Which one describes your current relationship status and situation? Sometimes we’re lucky enough to be on the same page with the the person we’re interested in, and other times, our relationship status is not what we think or hope it is.

With each new romantic experience, there are different phases and stages that have titles, whether we acknowledge or agree to such titles or not. But nowadays, it seems as though people engage in “relationship-like” activities with people, but don’t really know the status of what they have and where they stand. For some, a “situationship” status doesn’t matter as long as they have someone around who pays attention to them and picks up the tab every now and then. But most of us want to know what our particular status is with a person, and honestly speaking, I believe it’s best for you and your emotional well-being to have this information. Here’s why.
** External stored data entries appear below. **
Relaxed structures: P42/mnm MgF2(100) on Fm-3m KCl(100)

4 cells of MgF2(100) on 3 of KCl(100), with [001] along [001]; the film is strained by +3.1% and +2.1% in the plane and −2.5% along its normal. The learned potential PET-MAD placed the film on the substrate, for up to three pairs of terminations. DFT then relaxed up to 6 Å on each side of the interface, with the rest of the substrate held and the rest of the film rigid, and the same atoms of each slab alone.

The interface (18 Cl, 64 F, 18 K and 32 Mg atoms), relaxed in r2SCAN+rVV10:
132
Lattice="4.4126 4.4126 0 -8.8252 4.4126 0 0 0 50.4" pbc="T T F"
Cl -0.002 0.002 7.34
Cl -4.415 4.414 7.34
Cl -0.002 4.414 7.34
K -2.207 2.208 7.366
K 2.205 2.208 7.366
K -2.207 6.621 7.366
Cl -2.204 2.209 10.459
Cl 2.209 2.209 10.459
K -8.818 4.418 10.458
K -4.405 4.418 10.458
K 0.007 4.418 10.458
Cl -2.204 6.622 10.459
Cl 0 0 13.583
K -2.206 2.206 13.583
K 2.206 2.206 13.583
Cl -4.413 4.413 13.583
Cl 0 4.413 13.583
K -2.206 6.619 13.583
K 0 0 16.703
Cl -2.206 2.206 16.703
Cl 2.206 2.206 16.703
K -4.413 4.413 16.703
K 0 4.413 16.703
Cl -2.206 6.619 16.703
K -2.231 2.226 19.811
Cl -4.451 4.445 19.805
Cl 0.054 4.353 19.848
K -6.614 6.607 19.811
K -2.165 6.571 19.768
Cl -4.406 8.812 19.871
Cl -2.18 6.581 22.716
Cl -2.199 2.188 22.793
K -4.399 4.386 23.008
K -4.388 8.789 22.983
K 0.034 4.368 23.125
Cl -6.554 6.541 23.848
F -5.528 3.421 25.374
F -3.435 5.514 25.374
F -0.342 2.501 25.48
F 1.896 4.74 25.48
Mg 1.419 2.979 26.179
Mg -1.929 6.328 26.286
Mg -0.918 0.904 26.386
Mg -4.077 4.063 26.461
F 1.003 1.135 27.08
F 3.263 3.395 27.08
F -2.245 4.487 27.215
F -0.089 6.643 27.216
F 0.48 3.918 27.744
F -5.097 5.082 27.732
F -2.888 7.286 27.676
F -1.786 1.771 27.827
Mg -1.299 3.528 28.625
Mg -6.873 4.645 28.566
Mg 0.87 5.697 28.625
Mg -4.66 6.859 28.566
F -6.421 6.406 29.438
F -4.214 8.611 29.437
F -3.105 3.09 29.475
F -0.873 5.27 29.502
F -0.331 2.524 29.997
F -5.864 3.634 29.954
F 1.875 4.729 29.997
F -3.648 5.849 29.954
Mg -0.786 0.772 30.853
Mg 1.42 2.979 30.853
Mg -4.096 4.082 30.853
Mg -1.89 6.288 30.853
F 0.972 1.217 31.719
F -4.544 2.32 31.719
F 3.178 3.424 31.719
F -2.337 4.527 31.719
F -1.788 1.772 32.216
F 0.418 3.979 32.216
F -5.098 5.082 32.216
F -2.892 7.288 32.216
Mg -1.339 3.53 33.087
Mg -6.854 4.633 33.087
Mg 0.868 5.736 33.087
Mg -4.648 6.839 33.087
F -3.095 3.083 33.959
F -0.888 5.289 33.959
F -6.404 6.393 33.959
F -4.198 8.599 33.959
F -0.336 2.531 34.45
F -5.852 3.634 34.45
F 1.87 4.737 34.45
F -3.646 5.84 34.45
Mg -0.786 0.772 35.323
Mg 1.42 2.979 35.323
Mg -4.096 4.082 35.323
Mg -1.89 6.288 35.323
F 0.972 1.217 36.189
F -4.544 2.32 36.189
F 3.178 3.424 36.189
F -2.337 4.527 36.189
F -1.788 1.772 36.686
F 0.418 3.979 36.686
F -5.098 5.082 36.686
F -2.892 7.288 36.686
Mg -1.339 3.53 37.557
Mg -6.854 4.633 37.557
Mg 0.868 5.736 37.557
Mg -4.648 6.839 37.557
F -3.093 3.079 38.441
F -0.887 5.285 38.441
F -6.402 6.388 38.441
F -4.196 8.594 38.441
F -0.339 2.53 38.933
F -5.855 3.634 38.933
F 1.867 4.737 38.933
F -3.648 5.84 38.933
Mg -0.789 0.774 39.811
Mg 1.417 2.98 39.811
Mg -4.098 4.083 39.811
Mg -1.892 6.289 39.811
F 0.976 1.214 40.687
F -4.539 2.317 40.687
F 3.183 3.421 40.687
F -2.333 4.524 40.687
F -1.73 1.718 41.25
F 0.476 3.924 41.25
F -5.039 5.027 41.25
F -2.833 7.234 41.25
Mg -1.387 3.58 42.1
Mg -6.903 4.683 42.1
Mg 0.819 5.786 42.1
Mg -4.696 6.889 42.1
F -2.898 2.885 43.059
F -0.691 5.091 43.059
F -6.207 6.194 43.059
F -4.001 8.401 43.059

The strained slab of P42/mnm MgF2(100) alone (64 F and 32 Mg atoms), relaxed in r2SCAN+rVV10:
96
Lattice="4.4126 4.4126 0 -8.8252 4.4126 0 0 0 30.72" pbc="T T F"
F -0.148 2.338 6.529
F -5.663 3.441 6.528
F 2.058 4.545 6.529
F -3.456 5.647 6.528
Mg -0.834 0.818 7.471
Mg 1.372 3.024 7.471
Mg -4.143 4.127 7.471
Mg -1.937 6.334 7.471
F 1.032 1.158 8.317
F -4.484 2.261 8.318
F 3.238 3.364 8.317
F -2.278 4.468 8.318
F -1.776 1.759 8.886
F 0.43 3.966 8.886
F -5.086 5.069 8.886
F -2.879 7.275 8.885
Mg -1.336 3.525 9.752
Mg -6.852 4.628 9.751
Mg 0.87 5.731 9.752
Mg -4.645 6.834 9.751
F -3.092 3.074 10.632
F -0.886 5.281 10.631
F -6.401 6.384 10.631
F -4.196 8.591 10.63
F -0.332 2.521 11.127
F -5.848 3.624 11.126
F 1.874 4.727 11.127
F -3.641 5.83 11.126
Mg -0.785 0.767 12.009
Mg 1.421 2.973 12.009
Mg -4.094 4.077 12.009
Mg -1.888 6.283 12.009
F 0.974 1.212 12.875
F -4.542 2.315 12.875
F 3.18 3.418 12.875
F -2.336 4.521 12.875
F -1.787 1.767 13.372
F 0.419 3.973 13.372
F -5.096 5.076 13.372
F -2.89 7.283 13.372
Mg -1.337 3.524 14.243
Mg -6.853 4.628 14.243
Mg 0.869 5.731 14.243
Mg -4.646 6.834 14.243
F -3.093 3.078 15.115
F -0.887 5.284 15.115
F -6.402 6.387 15.115
F -4.196 8.593 15.115
F -0.335 2.526 15.607
F -5.85 3.629 15.607
F 1.872 4.732 15.607
F -3.644 5.835 15.607
Mg -0.785 0.767 16.479
Mg 1.421 2.973 16.479
Mg -4.094 4.077 16.479
Mg -1.888 6.283 16.479
F 0.974 1.212 17.345
F -4.542 2.315 17.345
F 3.18 3.418 17.345
F -2.336 4.521 17.345
F -1.787 1.767 17.842
F 0.419 3.973 17.842
F -5.096 5.076 17.842
F -2.89 7.283 17.842
Mg -1.337 3.524 18.713
Mg -6.853 4.628 18.713
Mg 0.869 5.731 18.713
Mg -4.646 6.834 18.713
F -3.091 3.073 19.597
F -0.885 5.279 19.597
F -6.401 6.383 19.597
F -4.194 8.589 19.597
F -0.337 2.525 20.089
F -5.853 3.628 20.089
F 1.869 4.731 20.089
F -3.647 5.835 20.089
Mg -0.787 0.768 20.968
Mg 1.419 2.974 20.968
Mg -4.097 4.078 20.968
Mg -1.89 6.284 20.968
F 0.978 1.209 21.843
F -4.538 2.312 21.843
F 3.184 3.415 21.843
F -2.331 4.518 21.843
F -1.728 1.713 22.406
F 0.478 3.919 22.406
F -5.038 5.022 22.406
F -2.831 7.228 22.406
Mg -1.385 3.575 23.256
Mg -6.901 4.678 23.256
Mg 0.821 5.781 23.256
Mg -4.695 6.884 23.256
F -2.896 2.88 24.215
F -0.69 5.086 24.215
F -6.206 6.189 24.215
F -3.999 8.395 24.215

For starters, it gives you clarity on where you stand and how you can and should move forward if the other person isn’t serious about you. It keeps you from wasting too much time on them if they’re not on the same page as you. Remember Lauryn Hill and Rohan Marley? Fifteen years and five kids, and one day, that was it. It was over. Don’t waste precious time in a relationship where you have to guess or assume you’re moving forward with someone just to get left behind. It’s not worth it.

And knowing your status allows you to keep your options open. Many people think that they should stick to one person at a time even without knowing how the other person truly feels. While there’s nothing wrong with this, I think it’s best to explore your options until things are more defined.

Getting clarity with a love interest can be difficult because you don’t want to ruin what seems to be a good thing by bringing up the subject of commitment. However, if you want to get the answers you deserve, start by asking honest questions about where they think things are headed. If they’re not on the same page as you, quickly jump ship before it sinks.

Also, from here on out, you should clearly state your standards and expectations from the start. Ask your mate what theirs are and try to stick to them. This way, both parties know what to anticipate and there won’t be any surprises. Well, let’s hope not.

Lastly, don’t accept anything that’s not in line with what you’re seeking.  Don’t fall for the all too familiar lines, “we’re working on it” or “you know that I care about you.” People do what they want, and commit to whomever they choose to, so don’t accept small actions and excuses. Move on to what you want and deserve.

In the end, you don’t want to spend your time with someone and not know if it’s the real thing or a fling. Be clear on your status with the person you’re interested in, the expectations you have, and if all else fails, establish a status for yourself that makes you happy, even if it means that you stand alone.